Sculthorpe writes new work in aid of climate change

Peter Sculthorpe has made a plea for action on climate change, in his new String Sonata No 5 for the Sydney Conservatorium of Music. Steve Meacham in The Age writes about this new effort by Sculthorpe and his passion for creating environmental awareness through his music.

String Sonata No. 5 was performed at Verbrugghen Hall, Sydney Conservatorium of Music, on 29 and 30 October 2010.

The Age, October 2010
'On a perfect spring morning, with the scent of jasmine giving him a touch of hay fever, Peter Sculthorpe is sitting in his idyllic cottage garden in Woollahra contemplating the end of the world as we know it.
Australia's leading internationally acclaimed composer has long used his love of the environment as inspiration for his music.
His latest work, String Sonata No. 5  is his musical plea for government action against global warming.

As a "passionate believer in man-made climate change", Sculthorpe, 81, has used the con's invitation to write a new work for its anniversary project, 101 Compositions for 100 Years, to publicise his frustration with "successive governments that have done next to nothing''.

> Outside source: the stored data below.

DFT results

Within DFT (PBEsol), WRh2 (Cmcm, orthorhombic) is found to have an enthalpy of formation of -0.24 eV atom⁻¹.

ZnAl3GeN5 (P2221, orthorhombic) was studied in r²SCAN, of the electrons alone, at long wavelengths, where its n_max − n_min equals 0.004 and its real part of the refractive index equals 2.182.

Within Boltzmann equation in PET-OMat, on a structure that the potential relaxed and DFT didn't, YbBe2P2 (P-3m1, trigonal) (temperature: 300, grain: 50) is found to have a direction-averaged lattice thermal conductivity at room temperature from the phonon BTE with a machine-learning interatomic potential of 29.90 W/(m K), a largest principal value of the lattice thermal conductivity tensor at room temperature (machine learning interatomic potential, phonon BTE) of 36.20 W/(m K), a lowest directional lattice thermal conductivity at room temperature from the Boltzmann transport equation with a machine-learning interatomic potential of 17.28 W/(m K), a ratio of maximum to minimum directional lattice thermal conductivity at room temperature from the Boltzmann transport equation with a machine learning interatomic potential of 2.09, an average isotopically pure lattice thermal conductivity at room temperature (BTE, machine-learning potential) of 30.42 W/(m K) and an average phonon linewidth as a percentage of frequency at room temperature from a BTE calculation with a machine learning potential (MLP) of 0.97 %.

2H-BaNiO3 (P63/mmc) was studied in r²SCAN+U+rVV10, where its effective hole mass m_h* along the direction of smallest mass equals 2.78 mₑ, its hole effective mass in the heaviest direction equals 4.45 mₑ, its energy separation between the VBM and the opposite-spin valence band edge equals 0.00 eV and its VB1–VB2 splitting at the VBM equals 0.00 eV.

Within r²SCAN+rVV10, MgSiN2 (P41212, tetragonal) is found to have a calculated band gap of 4.18 eV. When MgSiN2 (wurtzite-type superstructure, orthorhombic, Pna21) is measured, the band gap is 5.6 eV (powder, X-ray absorption and emission spectroscopy).

Within r²SCAN+rVV10, TaV3O10 (P4/n, tetragonal) is found to have a total (electronic + ionic) dielectric constant of 56.4.

The (211) facet of GdLu3O6 (Ia-3, cubic) was studied in DFT (r2SCAN) (remark: may be polar), where its E_surf equals 1.92 J m⁻².

Within DD-r²SCANH with spin-orbit coupling, CuCd2GaS4 (Cm) is found to have a calculated band gap of 1.18 eV.

LaGaSb2 (C2221, orthorhombic) was studied in DFT (r2SCAN), where its electric field gradient V_zz at the Ga site equals -6.19 10²¹ V/m², its η_Q(Ga) equals 0.27, its ν_NQR(⁶⁹Ga) equals 12.97 MHz and its Ga-69 QCC equals 25.61 MHz.

Within DFT (r2SCAN), Co7Pt6 (R-3m) is found to have an enthalpy of formation of -0.10 eV atom⁻¹.

Ta2GaC MAX phase was studied in DFT (r2SCAN), where its modulus of rigidity (G) equals 122 GPa and its Young's modulus equals 307 GPa.

Ag2CdGeS4 (I-42m, tetragonal) (temperature: 900, bands: hse06, carriers: holes, doping: 19) was studied in strained cells' levels (r²SCAN, without spin-orbit coupling), where its DP constant for holes equals 2.5 eV.

Within Meep, on r²SCAN with the gap of HSE06, DyBiSbAsSe6 (P21/m) is found to have an extinction ratio of the wire grid at 365 nm of 58.4 dB and a transmittance of the wire-grid polariser at a wavelength of 365 nm of 58 %.

CaCo5O10 (C2/c, monoclinic) was studied in r²SCAN+U, where its volume per atom equals 11.7 A^3/atom.

YThO2N (P3m1) was studied in TASK, where its calculated band gap equals 4.10 eV.

Bi3RuO7 (P-1) was studied in hybrid DFT (HSE06), where its calculated smallest direct gap equals 1.43 eV, its density equals 8.73 g/cm^3 and its formation energy with respect to competing phases equals -11 meV atom⁻¹.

The new piece is a reworking - complete with extra movement - of his String Quartet No. 18, which was commissioned by the Edinburgh Festival. The prelude introduces what he calls "the Kepler motif". It was once believed that as the planets moved through the sky they made music, which in Roman times came to be known as the Music of the Spheres.
PS: "The astronomer Kepler, a contemporary of Shakespeare, tried to compute it. His sound for planet Earth is the alternation of the pitches A flat and G. This has become very important for me when I am writing about planet Earth. My opera Rites of Passage is also partly based on the Kepler motif."

Sculthorpe says the first movement also contains "insect sounds setting up that this work is going to be about Australia. Tackling the whole subject of climate change was too big a task. So I decided to describe my feelings about what could happen in outback Australia."
His second movement is called A Land Singing. Cries of birds appear alongside an Aboriginal chant called Windmill, juxtaposed with suggestions of didgeridoo patterns. "It's basically a happy movement," Sculthorpe says.

In A Dying Land, the third movement, the composer again uses the Kepler motif, slowly fading. "It's not dramatic or operatic. There is no high drama. It reflects my feeling that climate change is going to result in a slow deterioration of the land."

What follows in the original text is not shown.